The dogmas behind these various pronouncements may be vague, but what they add up to in the way of aesthetic doctrine is clear enough. What they add up to is a rejection, in the name of aesthetic value, of the old human dream of a possible reconciliation between the outward world of event and the inward world of conception through the act of art; the old dream that art may interpret the inward world to the outward and eventually make the outward world habitable for the creature within; the dream which every statue of the great age of Greece expressed and which some of them may, in their now unknown originals, have realized. It is not an admirable or very impressive doctrine. To declare, as the American aesthetic seems to do, that the effort to act upon the external world in the making of a work of art is a betrayal of the work of art is a misconception of the nature of art. The nature of art is action, and there is no part of human experience, public or private, on which it cannot act or should not.

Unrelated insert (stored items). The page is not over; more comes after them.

Computed values

## clean Ge(001)-2×1, reaction AsH3(g) → AsH2* + H* (dissociative adsorption; AsH2 goes to the Si atom and H to the Ge atom) at the two atoms of one dimer (bare Ge and bare Si), 2.56 nm² cell
transition-state theory on HSE06-D3(BJ)//r2SCAN+rVV10 results
remark: r2SCAN+rVV10 missed its lab check on barriers
log10 of the gas-surface reaction rate in s⁻¹ per free site at a reactant gas pressure of 1 Torr and 500 °C: 4.4
log10(k/s⁻¹) from the adsorbed state at 300 °C: 6.7
log10(k/s⁻¹) from the adsorbed state at 400 °C: 7.6
log10(k/s⁻¹) from the adsorbed state at 500 °C: 8.3

## clean Si(001)-2×1 at an in-plane strain of −1.5%, reaction Ge2H6(g) → GeH3* + GeH3* (dissociative adsorption; the two halves go to facing atoms of two dimer rows) at whichever two nearby dimer atoms give the lowest path (bare Si and bare Si), surface cell area 2.29 nm²
transition-state theory on r2SCAN+rVV10 results
remark: this method missed its lab check on barriers; a state with two lone dangling bonds may have a lower, spin-polarized form
log10 of the gas-surface reaction rate in s⁻¹ per free site at a reactant gas pressure of 1 Torr and 400 °C: 1.6
log10 of the gas-surface reaction rate in s⁻¹ per free site at a reactant gas pressure of 1 Torr and 600 °C: 1.7
log10 of the gas-surface reaction rate in s⁻¹ per free site at a reactant gas pressure of 1 Torr and 800 °C: 1.8
log10 of the gas-surface reaction rate in s⁻¹ per free site at a reactant gas pressure of 1 Torr and 1000 °C: 1.9
log10(k/s⁻¹) from the adsorbed state at 400 °C: 7.9
log10(k/s⁻¹) from the adsorbed state at 600 °C: 9.0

But though this latest attempt to divide the practice of art by aesthetic theorizing from the political struggle in which the destiny of our time shapes itself is neither courageous nor noble, it has, nevertheless, its relevance. It puts the isolation of the American artist into a proper perspective. If more American writers and artists went abroad to work and talk, whether they were men who believed in the American aesthetic or men who didn’t, the truth of their situation would become more visible across the water than it is. It would then appear that though the increasing materialism of their country is an affliction to them all, their “isolation” in American life is quite as much a matter of the turning of their own backs on the age as of the age’s turning of its back on them. It would appear, that is to say, that American materialism is not yet the materialism of the Soviets and, with a bit more courage in its writers and its artists, never need be.
As for Wilder, I hope his vow of silence may wear thin and break. There is no man in America who knows the truth of the American writer’s dilemma better than he and no man whose words will carry farther round the earth. America may be the most magnificently industrialized nation in the world and the most powerful, but she desperately needs defenders who can use the weapons of the spirit, for it is there that she is vulnerable.